What can you do when you hit that wall? First of all, know that your injuries aren't life-threatening to you or your book. We've all been through it. They're a minor, albeit very annoying setback, but nothing more. You're still a writer, and you're still good at what you do. That said, I'm not sure what will work for you, but here are some suggestions:

1.  You can do what I did and simply wait it out. Keep working on your manuscript, toiling over it, and chipping away at that granite wall you and your book are wedged against. Sooner or later, you'll break through. If you're on a deadline, you might want to look at #2. But remember, there's nothing like the cold eyes of a deadline staring you in the face to make your creativity burst forth. Creating as a defense tactic is quite effective. That alone might help you bust through to the other side.

2.)  You can do one or more of a myriad of writing exercises to jumpstart your creative juices. I think we're often just mentally exhausted and our neurons are tired of travelling the same pathways. Give them someplace to go, to explore, and eventually they'll be ready to return to the path you want them to traverse.

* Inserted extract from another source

Computed values

[r²SCAN+rVV10] thallium tin triiodide (space group #62), In_Sn defect: spectral width of the emission at room temperature = 0.41 eV, Huang–Rhys parameter S of the defect center = 47.1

I like to choose a person at random at the mall, a restaurant, church, or parking lot, and develop a dialogue between them and their spouse when they return home that night. Is it loving? Antagonistic? Did one of them overdraw the checking account--again? Did he/she lose their job, get a raise or promotion? Are the kids moving out/graduating from high school/in jail/having a baby/giving them fits/joining the National Honor Society/Army/Navy/Air Force/Marines/running for president? Are they going out for dinner and a movie? Excited to see one another? Bored? Livid? You get the picture.

If dialogue isn't your cup of tea at the moment, try describing what you see out your office or car window, then close your eyes and describe only the sounds or smells you detect. Imagine you're stroking the hide of an elephant. Describe how that might feel. Switch to a lion's head (or a baby's or your dog or the petals of that mum plant on the front porch). Use the senses we take for granted because we're so accustomed to using them. One of my favorite exercises is to describe how that first cup of coffee in the morning tastes, smells, feels going down. Describe that sugary doughnut ... whoops, I mean that half-cup of plain oatmeal or grits. We have so many wonderful sensory experiences each day; I think we forget to dip into that vast pool of experience when we need to the very most. These examples aren't mind-boggling or particularly creative, but they do the trick for me. No doubt you can come up with something that works for you.

3.  Lastly, try putting the manuscript away for two, three, six weeks--whatever it takes to make you yearn to get back to it. Yes, absence  makes the heart grow fonder, but purposely keeping creativity from bursting forth drives it nuts. It hates to be penned in just as your heart detests being kept apart from who or what it loves.

Eventually, your book will be the book you want it to be, the book it should be. Then, and only then, will you feel good about releasing it to the world. It's rough out there and none of us want to shove our babies out into the cold, cruel world until he/she/it is completely ready.